Sixteen years ago, then President Bill Clinton signed the Defense of Marriage Act (DOMA), which mandates that, for the purpose of federal law, marriage is defined as being between only a man and a woman. Also important, the law allowed states to completely ignore legal unions between same-sex couples conducted in other states.

To me – a child of the 90s – 1996 doesn’t seem that long ago. But, let’s put it in context: 1996 was, after all, the year that the Macarena swept the nation, and much like that beloved vestige of pop culture past, DOMA now seems as equally outdated.

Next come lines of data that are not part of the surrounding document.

Compound; Functional; Remark; Result
CaHfO3/NaNbO3 on NaNbO3(001); an ML model of a dielectric-dependent hybrid with spin–orbit coupling; this method failed a lab check; ΔE_v (CaHfO3 relative to NaNbO3) -0.14 eV
SrZr0.5Ti0.5O3/SrZr0.5Hf0.5O3, (001) orientation, at the in-plane lattice constant of SrTiO3; an ML model of a dielectric-dependent hybrid with spin–orbit coupling; this method failed a lab check; ΔE_v (SrZr0.5Ti0.5O3 relative to SrZr0.5Hf0.5O3) 0.29 eV
CaHfO3/KTa0.25Nb0.75O3, (001) orientation, at the in-plane lattice constant of SrHfO3; an ML model of a dielectric-dependent hybrid with spin–orbit coupling; this method failed a lab check; ΔE_v (CaHfO3 relative to KTa0.25Nb0.75O3) -0.61 eV
Ba0.5Sr0.5Hf0.25Ge0.75O3/KTa0.25Sb0.75O3, (001) orientation, at the in-plane lattice constant of LaInO3; an ML model of a dielectric-dependent hybrid with spin–orbit coupling; this method failed a lab check; ΔE_v (Ba0.5Sr0.5Hf0.25Ge0.75O3 relative to KTa0.25Sb0.75O3) 0.40 eV
K0.5Na0.5TaO3/BiIn0.25Lu0.75O3, (001) orientation, at the in-plane lattice constant of GdScO3; an ML model of a dielectric-dependent hybrid with spin–orbit coupling; this method failed a lab check; ΔE_v (K0.5Na0.5TaO3 relative to BiIn0.25Lu0.75O3) -1.13 eV
SrHf0.5Ti0.5O3/Ba0.5Sr0.5TiO3, (001) orientation, at the in-plane lattice constant of Ba0.5Sr0.5TiO3; an ML model of a dielectric-dependent hybrid with spin–orbit coupling; this method failed a lab check; ΔE_v (SrHf0.5Ti0.5O3 relative to Ba0.5Sr0.5TiO3) -0.56 eV
β-Al0.5In0.5GaO3/β-Al0.75In0.25GaO3, (−201) orientation, at the in-plane lattice constant of β-Al0.75In0.5Ga0.75O3; an ML model of a dielectric-dependent hybrid with spin–orbit coupling; this method failed a lab check; ΔE_v (β-Al0.5In0.5GaO3 relative to β-Al0.75In0.25GaO3) 0.31 eV
β-In0.25Ga1.75O3/β-Al1.25In0.25Ga0.5O3 on β-Ga2O3(010); an ML model of a dielectric-dependent hybrid with spin–orbit coupling; this method failed a lab check; ΔE_v (β-In0.25Ga1.75O3 relative to β-Al1.25In0.25Ga0.5O3) 0.10 eV
KTaO3/BiInO3, (001) orientation, at the in-plane lattice constant of SrHfO3; an ML model of a dielectric-dependent hybrid with spin–orbit coupling; this method failed a lab check; ΔE_v (KTaO3 relative to BiInO3) -0.58 eV
β-AlGaO3/β-(In0.25Ga0.75)2O3, (010) orientation, at the in-plane lattice constant of β-In0.25Ga1.75O3; an ML model of a dielectric-dependent hybrid with spin–orbit coupling; this method failed a lab check; ΔE_v (β-AlGaO3 relative to β-In0.5Ga1.5O3) -0.01 eV
Sr0.5Pb0.5ZrO3/K0.5Na0.5Ta0.5Nb0.5O3, (001) orientation, at the in-plane lattice constant of AgTa0.25Nb0.75O3; an ML model of a dielectric-dependent hybrid with spin–orbit coupling; this method failed a lab check; ΔE_v (Sr0.5Pb0.5ZrO3 relative to K0.5Na0.5Ta0.5Nb0.5O3) 1.10 eV
Ba0.5Sr0.5ZrO3/KNbO3, (001) orientation, at the in-plane lattice constant of BaTiO3; an ML model of a dielectric-dependent hybrid with spin–orbit coupling; this method failed a lab check; ΔE_v (Ba0.5Sr0.5ZrO3 relative to KNbO3) -0.40 eV
BaSn0.25Ti0.75O3/AgTaO3, (001) orientation, at the in-plane lattice constant of LaGaO3; an ML model of a dielectric-dependent hybrid with spin–orbit coupling; this method failed a lab check; ΔE_v (BaSn0.25Ti0.75O3 relative to AgTaO3) -0.62 eV
PbZrO3/Ca0.5Pb0.5Zr0.5Sn0.5O3, (001) orientation, at the in-plane lattice constant of BaSnO3; an ML model of a dielectric-dependent hybrid with spin–orbit coupling; this method failed a lab check; ΔE_v (PbZrO3 relative to Ca0.5Pb0.5Zr0.5Sn0.5O3) 0.03 eV
KTaO3/PbHf0.25Ti0.75O3, (001) orientation, at the in-plane lattice constant of K0.5Ag0.5TaO3; an ML model of a dielectric-dependent hybrid with spin–orbit coupling; this method failed a lab check; ΔE_v (KTaO3 relative to PbHf0.25Ti0.75O3) -1.11 eV
SrHfO3/AgSbO3, (001) orientation, at the in-plane lattice constant of SrZr0.25Ti0.75O3; an ML model of a dielectric-dependent hybrid with spin–orbit coupling; this method failed a lab check; ΔE_v (SrHfO3 relative to AgSbO3) -1.00 eV
β-AlGaO3/β-Al0.75In0.25GaO3, (−201) orientation, at the in-plane lattice constant of β-Al1.25In0.5Ga0.25O3; an ML model of a dielectric-dependent hybrid with spin–orbit coupling; this method failed a lab check; ΔE_v (β-AlGaO3 relative to β-Al0.75In0.25GaO3) -0.21 eV
KSbO3/CaHfO3, (001) orientation, at the in-plane lattice constant of LSAT; an ML model of a dielectric-dependent hybrid with spin–orbit coupling; this method failed a lab check; ΔE_v (KSbO3 relative to CaHfO3) -0.33 eV
Sr0.5Pb0.5HfO3/BaHf0.5Sn0.5O3, (001) orientation, at the in-plane lattice constant of BaTiO3; an ML model of a dielectric-dependent hybrid with spin–orbit coupling; this method failed a lab check; ΔE_v (Sr0.5Pb0.5HfO3 relative to BaHf0.5Sn0.5O3) 1.32 eV
β-Al1.25In0.25Ga0.5O3/β-(Al0.125Ga0.875)2O3, (010) orientation, at the in-plane lattice constant of β-Al0.5In0.25Ga1.25O3; an ML model of a dielectric-dependent hybrid with spin–orbit coupling; this method failed a lab check; ΔE_v (β-Al1.25In0.25Ga0.5O3 relative to β-Al0.25Ga1.75O3) -0.19 eV
PbZr0.25Ti0.75O3/Ba0.5Sr0.5TiO3, (001) orientation, at the in-plane lattice constant of La0.5Bi0.5LuO3; an ML model of a dielectric-dependent hybrid with spin–orbit coupling; this method failed a lab check; ΔE_v (PbZr0.25Ti0.75O3 relative to Ba0.5Sr0.5TiO3) 0.48 eV
β-Ga2O3/β-Al1.25In0.5Ga0.25O3, (−201) orientation, at the in-plane lattice constant of β-Al0.5In0.5GaO3; an ML model of a dielectric-dependent hybrid with spin–orbit coupling; this method failed a lab check; ΔE_v (β-Ga2O3 relative to β-Al1.25In0.5Ga0.25O3) 0.05 eV
β-Al0.5In0.5GaO3/β-AlIn0.25Ga0.75O3, (001) orientation, at the in-plane lattice constant of β-AlIn0.5Ga0.5O3; an ML model of a dielectric-dependent hybrid with spin–orbit coupling; this method failed a lab check; ΔE_v (β-Al0.5In0.5GaO3 relative to β-AlIn0.25Ga0.75O3) 0.33 eV
β-AlIn0.25Ga0.75O3/β-Ga2O3, (010) orientation, at the in-plane lattice constant of β-Al0.75In0.25GaO3; an ML model of a dielectric-dependent hybrid with spin–orbit coupling; this method failed a lab check; ΔE_v (β-AlIn0.25Ga0.75O3 relative to β-Ga2O3) -0.08 eV
SrSnO3/LaSc0.5Lu0.5O3 on SrTiO3(001); an ML model of a dielectric-dependent hybrid with spin–orbit coupling; this method failed a lab check; ΔE_v (SrSnO3 relative to LaSc0.5Lu0.5O3) -1.20 eV
KTa0.25Sb0.75O3/AgNbO3, (001) orientation, at the in-plane lattice constant of Ba0.5Pb0.5TiO3; an ML model of a dielectric-dependent hybrid with spin–orbit coupling; this method failed a lab check; ΔE_v (KTa0.25Sb0.75O3 relative to AgNbO3) -1.31 eV
β-Al1.5In0.25Ga0.25O3/β-AlIn0.25Ga0.75O3, (010) orientation, at the in-plane lattice constant of β-Ga2O3; an ML model of a dielectric-dependent hybrid with spin–orbit coupling; this method failed a lab check; ΔE_v (β-Al1.5In0.25Ga0.25O3 relative to β-AlIn0.25Ga0.75O3) -0.11 eV
K0.5Na0.5Ta0.25Nb0.75O3/La0.5Bi0.5ScO3, (001) orientation, at the in-plane lattice constant of SrTiO3; an ML model of a dielectric-dependent hybrid with spin–orbit coupling; this method failed a lab check; ΔE_v (K0.5Na0.5Ta0.25Nb0.75O3 relative to La0.5Bi0.5ScO3) -1.04 eV
KNbO3/SrSn0.25Ti0.75O3, (001) orientation, at the in-plane lattice constant of KNb0.25Sb0.75O3; an ML model of a dielectric-dependent hybrid with spin–orbit coupling; this method failed a lab check; ΔE_v (KNbO3 relative to SrSn0.25Ti0.75O3) 0.05 eV
β-AlIn0.25Ga0.75O3/β-AlGaO3, (010) orientation, at the in-plane lattice constant of β-Al0.25Ga1.75O3; an ML model of a dielectric-dependent hybrid with spin–orbit coupling; this method failed a lab check; ΔE_v (β-AlIn0.25Ga0.75O3 relative to β-AlGaO3) -0.07 eV
β-Al0.25In0.25Ga1.5O3/β-AlGaO3 on β-Al0.75Ga1.25O3(001); an ML model of a dielectric-dependent hybrid with spin–orbit coupling; this method failed a lab check; ΔE_v (β-Al0.25In0.25Ga1.5O3 relative to β-AlGaO3) 0.18 eV
Sr0.5Pb0.5HfO3/KTaO3, (001) orientation, at the in-plane lattice constant of NdScO3; an ML model of a dielectric-dependent hybrid with spin–orbit coupling; this method failed a lab check; ΔE_v (Sr0.5Pb0.5HfO3 relative to KTaO3) 0.95 eV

Today, the Court of Appeals for the First Circuit – sitting in the center of the gay marriage universe, Boston – brought us back into the 21st Century and ruled that one of DOMA’s key provisions violated the U.S. Constitution. The opinion, written by the brilliant Michael Boudin – a George H.W. Bush nominee, to boot – was unanimous in its holding that the section of DOMA that defines marriage for federal purposes as being only between a man and a woman violates the federal constitution’s guarantee of equal protection. The opinion did not, however, opine on that other (and equally offensive) part of DOMA: the provision that allows states to ignore legally sanctioned unions between committed and loving same-sex couples if they so choose.

Today’s ruling reinforces an important legal fact: from a constitutional standpoint, moral disapproval cannot justify a law’s existence. Proponents of DOMA attempt to circumvent this fact, arguing that Congress only wanted to ensure a traditional and uniform definition of marriage. But, all of us who believe in the importance of equality and care about gay friends should see through these absurd “smoke and mirrors” arguments. The people who continue to defend DOMA do so based upon an animus towards, or general disapproval of, gay Americans. I think it’s time that we start recognizing their flimsy arguments for what they truly are: out-of-date, discriminatory, and, angry.

Today’s ruling will no doubt become yet another landmark decision in the growing library of pro-LGBT judicial decisions issued in the post-Lawrence years. And given the Obama administration’s refusal to defend the law’s constitutionality, as well as the growing support nationwide for marriage equality, this ruling comes as little surprise to those of us who follow these issues closely. Let’s take a moment and recognize the historic impact that today’s decision has.

Buckle your seatbelts, folks, because the fun is just beginning. Above all else, today’s decision means we have yet another case with a one-way ticket to the Supreme Court.